Since Game 2 ended -- with a Lynx win that tied the WNBA Finals at 1-1 -- Lin Dunn of Indiana and Cheryl Reeve have taken shots at each other and the officials.

Both agreed the officiating was awful in Game 2, but not on much else.

Dunn took Reeve to the woodshed on her antics after two technicals were called on Lindsay Whalen and Reeve in the third quarter. Dunn said Reeve deserved another "T" and the game ejection that went with two technicals in one game.

She said Reeve was disrespectful to the game and the officials.

Reeve said she didn't care what Dunn thought of her or her players.
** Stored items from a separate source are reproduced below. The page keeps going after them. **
MACE-MPA-0 (machine-learned potential) run on Mo3TiN4 in R-3m finished: atomic volume = 10.3 Å^3/atom
PET-OMat-S (machine-learned potential) run on AgNiSb2 in P-3m1 finished: atomic volume = 20.9 Å^3/atom
DFT-PBE run on fluorite-type CoSi2 finished: atomic volume = 12.8 Å^3/atom; vs expt.: volume 12.87 Å³/atom (diffraction)
r²SCAN+SOC run on BaPbHf2O6 in P4/mmm, -2.4% (001) biaxial strain finished: atomic volume = 13.8 Å^3/atom
rev-vdW-DF2 run on InB2N2Sb in P3m1, at 1.5 GPa finished: atomic volume = 12.0 Å^3/atom
Stillinger-Weber (force field) run on ordered ZnS0.6Se0.4 in R3m, uniaxial [1-100] strain of -1% finished: atomic volume = 20.9 Å^3/atom
DFT-PBEsol run on TiNi2Cu in Fm-3m finished: atomic volume = 11.8 Å^3/atom
PET-OMat-S (machine-learned potential) run on MoCr3O8 in P2/m, uniaxial [001] strain of -2.4% finished: atomic volume = 10.5 Å^3/atom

DFT results

r²SCAN run on Ge2ScY2 (Immm, no. 71) finished: dNN(Ge–Ge) = 2.66 Å, first-neighbor distance r(Sc–Ge) = 2.73 Å, first-neighbor distance r(Y–Ge) = 3.08 Å
r²SCAN run on AlLa4MgZn2 (R-3m, no. 166) finished: first-neighbor distance r(La–Al) = 3.21 Å, first-neighbor distance r(La–Zn) = 3.23 Å, first-neighbor distance r(La–Mg) = 3.35 Å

HSE06+D3(BJ) gives Ru$_4$SeCl$_9$Br$_2$ (P1) (middle pair) (remark: doubtful: it includes the strain energy of another functional's geometry) an energy of the pair relative to the two isolated defects of 0.178 eV.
Crystal	Space group	experimental value	Functional	E$_{f}$ [eV per atom]
Li2CoOF2	P4/nmm	-	PBE+U	-2.49
Hf2ZrNbO8	Pmm2	-	DFT-PBEsol	-3.31
Cu$_{2}$GaAlO$_{4}$	P-3m1	-	SevenNet-l3i5 (machine-learned potential)	-1.70
zinc metasilicate	R3m	ZnSiO3 (phase not stated): formation enthalpy = -1262 kJ/mol	PBE+D3(BJ)	-1.68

DFT results

GGA-PBE gives MgZnO2 in R3m (remark: without LO-TO splitting) a highest zone-center phonon of 528 cm⁻¹.

r²SCAN gives PbSi5N8 in R-3m, no. 166 (+1.5% biaxial strain in the (0001) plane) (remark: without LO-TO splitting) a highest zone-center phonon of 868 cm⁻¹.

Calculated properties

HSE06 gives monoclinic Mn2CoS2O4 [No. 8] a theoretical band gap of 0.00 eV.

HISS predicts that a (100) slab of orthorhombic Rh3GeBi2 [No. 36] (11.6 Å thick layer) has a theoretical band gap of 0.00 eV.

{"formula": "SiO2/Si(001) under 1.5% biaxial compressive strain", "case": "Si atom (bonded to 4 Si at 2.35 to 2.43 Å; 0.5 Å into the Si from the interface) in a stack", "xc": "HSE06 ΔSCF", "remark": "atoms' shifts narrowly missed their lab check; one small model of the interface; the frozen core made Si's shifts 12% too large in test molecules", "Si 2p XPS peak shift towards higher binding energy from the average position inside the elemental silicon [eV]": 0.16}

First-principles data

Y<sub>2</sub>Pt<sub>2</sub>SnGe in P-4m2, tetragonal | MACE-MPA-0 (machine-learned potential) | energy of mixing from YPtSn and YPtGe in the F-43m structure: 11.44 meV/atom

DFT results

Compound & Space group & System & Theory & Remark & Result & observed \\
\hline
TaTiSi$_{2}$ & Immm, orthorhombic & - & MACE-MPA-0 (machine-learned potential) & - & enthalpy of formation -0.39 eV/atom & - \\
AgK$_{3}$O$_{2}$ & Ibam, orthorhombic & - & DFT-r2SCAN & - & enthalpy of formation -1.05 eV/atom & - \\
Ru$_{2}$LaGeP & I4mm, tetragonal & +2% biaxial strain in the (001) plane & DFT-HSE06 & - & volume 18.0 Å3/atom & - \\
zinc-blende BP & F-43m & - & DFT-r2SCAN & - & volume 11.6 Å3/atom & volume 11.77 Å³/atom (diffraction) \\
IrCdF$_{6}$ & R$\bar{3}$, rhombohedral & - & DFT-r2SCAN & - & Voigt–Reuss–Hill shear modulus 13.34 GPa; VRH-averaged elastic modulus E 34.72 GPa; C11 38.68 GPa; C12 15.54 GPa; C13 27.88 GPa; C33 60.29 GPa & - \\
HgCa$_{2}$F$_{6}$ & Immm, orthorhombic & - & DFT-PBEsol & - & computed minimum direct energy gap 3.035 eV & - \\
Ru$_{2}$NbTa & P4/mmm, tetragonal & - & DFT-PBEsol & without LO-TO splitting & highest Γ-point phonon frequency 206 cm^-1 & - \\
TaLa$_{2}$KS$_{4}$O$_{2}$ & P$\bar{1}$, triclinic & - & DFT-r2SCAN & - & lowest zone-center optical phonon frequency (negative if imaginary) 53.14 cm^-1; relative permittivity ε$_{r}$ (electronic contribution, averaged over directions) 5.580; n$_{∞}$ (orientational average) 2.362 & - \\
AuPd2In & P4/mmm & - & DFT-HSE06 & - & computed E$_{gap}$ 0.00 eV & - \\
Ca2IrRhN2 & Pmmm & - & r2SCAN+SOC & - & volume 16.2 Å3/atom & - \\
Al4P2AsSb & Pmm2 & - & DFT-HSE06 & - & volume 23.1 Å3/atom & - \\
chalcopyrite ZnSiSb$_{2}$ & - & +1% biaxial strain in the (100) plane & DFT-HSE06 & - & computed E$_{gap}$ 1.15 eV & - \\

Now it's Game 3. Reeve expects a few more whistles, especially early, to calm everybody down. Dunn said Wednesday's game in Target Center was as physical a game as she has seen.

The Fever should get a little edge from the location of tonight's game, Bankers Life Fieldhouse, formerly called Conseco Fieldhouse. The key word there is little; the Lynx have won the last five times they have played in Indianapolis. Hard to explain that stat.

Indiana will be shorthanded again. Guard/forward Katie Douglas, call her a wing, is out again with a sprained left ankle. She will at the game in street clothes. Dunn is still hoping she will have Douglas, one of the league's top three-point shooters, available on Sunday.

And there will be a Game 4 because this is a best-of-five series. One team will be facing elimination, a plight the Fever have survived four times in these playoffs. Only one other team in WNBA history has won four elimination games en route to a title.

Also out for the Fever is guard Jeanette Pohlen. She suffered a left knee injury on Sunday. She is listed as day-to-day.

Dunn said after her team's shootout that the Fever got fatigued late in Wednesday's game and she needed to do a better job managing minutes.

* Indianapolis mayor Greg Ballard has declared Oct. 27 as "Tamika Catchings Day." The Fever forward is seven-time WNBA all-star and a three-time gold-medal winner in the Summer Olympics. This season she was named to the all-WNBA first team and the chosen the league's defensive player of the year.

* Catchings scored 27 points for Indiana as did Seimone Augustus for the Lynx.